→ Exercise:
The whole listing must be returned exactly, with no line missing.

→ Input material:

Task: estimate the GGA-PBEsol result for hexagonal Al3Zr3C5 [P63/mmc, No. 194].
Answer: volume per atom 12.0 Å^3/atom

Within r2SCAN meta-GGA, ZnCu in P4mm (on the lattice of MgCu) is found to have a theoretical energy band gap of 0.00 eV. In the lab, unstrained ZnCu (Pm-3m) shows a band gap of 0 eV (metallic, no gap).
Within PET-MAD-S 1.6 (machine-learned potential), a two-dimensional crystal of BiSbSeTe2 (both in-plane lattice constants changed by +4%) is found to have an elastic strain energy of 20.05 meV atom⁻¹ and a mean normal membrane stress (tension positive) of 2.348 N/m.
Within HSE06 hybrid DFT, cubic strontium titanate in Pm-3m (ε_[001] = -1%, uniaxial) is found to have a theoretical energy band gap of 3.27 eV. As measured, unstrained SrTiO3 (perovskite, Pm-3m) has a band gap of 3.25 eV (ellipsometry).
MoSTe in R3m was studied in PBE+D3(BJ), where its ρ equals 7.059 g/cc, its ⟨dNN⟩ equals 2.513 Å, its cell length a equals 3.320 Å, its c-axis lattice parameter equals 18.90 Å and its average distance from the Mo site to its 6 nearest neighbors equals 2.562 Å.
Within DFT (PBE), Ga3InCu4O8 in P-3m1 (remark: doubtful) is found to have a direction-averaged hole mass mh (harmonic mean) of 3.362 m0.
SnO (tin monoxide) in Cmce was studied in r2SCAN meta-GGA, where its CBM effective mass equals 0.31 m0.
Within r2SCAN+D3(BJ), CsCu3S2 in P-3m1 is found to have a CBM effective mass of 0.47 m0.
Within PET-MAD-S 1.6 (machine-learned potential), In4AlSb5 in R3m is found to have an isotropic shear modulus μ (Hill approximation) of 22.35 GPa, an E_Hill of 57.51 GPa, a single-crystal elastic constant C11 of 78.98 GPa, a single-crystal elastic constant C12 of 29.66 GPa, a single-crystal elastic constant C13 of 25.28 GPa and a single-crystal elastic constant C33 of 85.20 GPa.
Within PBE+U, GdNd3Fe3Si8 in Pmm2 is found to have a formation energy of -0.57 eV atom⁻¹.
Within r2SCAN meta-GGA, Mo2VWTe8 in P3m1 is found to have a magnetic moment per atom of 0.08 Bohr magnetons per atom.
Within r2SCAN meta-GGA, Mo3Nb3C4 in P4mm (under 7.5 GPa) is found to have a relative change in volume ΔV/V0 of -2.578 %.
BP in Fm-3m was studied in DFT (PBE), where its electronic DOS in a window of about ±0.2 eV centered on the Fermi energy equals 0.374 states/eV per atom and its average band velocity magnitude at EF equals 10.92 10⁵ m/s.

→ Output for this exercise:
Task: estimate the GGA-PBEsol result for hexagonal Al3Zr3C5 [P63/mmc, No. 194].
Answer: volume per atom 12.0 Å^3/atom

Within r2SCAN meta-GGA, ZnCu in P4mm (on the lattice of MgCu) is found to have a theoretical energy band gap of 0.00 eV. In the lab, unstrained ZnCu (Pm-3m) shows a band gap of 0 eV (metallic, no gap).
Within PET-MAD-S 1.6 (machine-learned potential), a two-dimensional crystal of BiSbSeTe2 (both in-plane lattice constants changed by +4%) is found to have an elastic strain energy of 20.05 meV atom⁻¹ and a mean normal membrane stress (tension positive) of 2.348 N/m.
Within HSE06 hybrid DFT, cubic strontium titanate in Pm-3m (ε_[001] = -1%, uniaxial) is found to have a theoretical energy band gap of 3.27 eV. As measured, unstrained SrTiO3 (perovskite, Pm-3m) has a band gap of 3.25 eV (ellipsometry).
MoSTe in R3m was studied in PBE+D3(BJ), where its ρ equals 7.059 g/cc, its ⟨dNN⟩ equals 2.513 Å, its cell length a equals 3.320 Å, its c-axis lattice parameter equals 18.90 Å and its average distance from the Mo site to its 6 nearest neighbors equals 2.562 Å.
Within DFT (PBE), Ga3InCu4O8 in P-3m1 (remark: doubtful) is found to have a direction-averaged hole mass mh (harmonic mean) of 3.362 m0.
SnO (tin monoxide) in Cmce was studied in r2SCAN meta-GGA, where its CBM effective mass equals 0.31 m0.
Within r2SCAN+D3(BJ), CsCu3S2 in P-3m1 is found to have a CBM effective mass of 0.47 m0.
Within PET-MAD-S 1.6 (machine-learned potential), In4AlSb5 in R3m is found to have an isotropic shear modulus μ (Hill approximation) of 22.35 GPa, an E_Hill of 57.51 GPa, a single-crystal elastic constant C11 of 78.98 GPa, a single-crystal elastic constant C12 of 29.66 GPa, a single-crystal elastic constant C13 of 25.28 GPa and a single-crystal elastic constant C33 of 85.20 GPa.
Within PBE+U, GdNd3Fe3Si8 in Pmm2 is found to have a formation energy of -0.57 eV atom⁻¹.
Within r2SCAN meta-GGA, Mo2VWTe8 in P3m1 is found to have a magnetic moment per atom of 0.08 Bohr magnetons per atom.
Within r2SCAN meta-GGA, Mo3Nb3C4 in P4mm (under 7.5 GPa) is found to have a relative change in volume ΔV/V0 of -2.578 %.
BP in Fm-3m was studied in DFT (PBE), where its electronic DOS in a window of about ±0.2 eV centered on the Fermi energy equals 0.374 states/eV per atom and its average band velocity magnitude at EF equals 10.92 10⁵ m/s.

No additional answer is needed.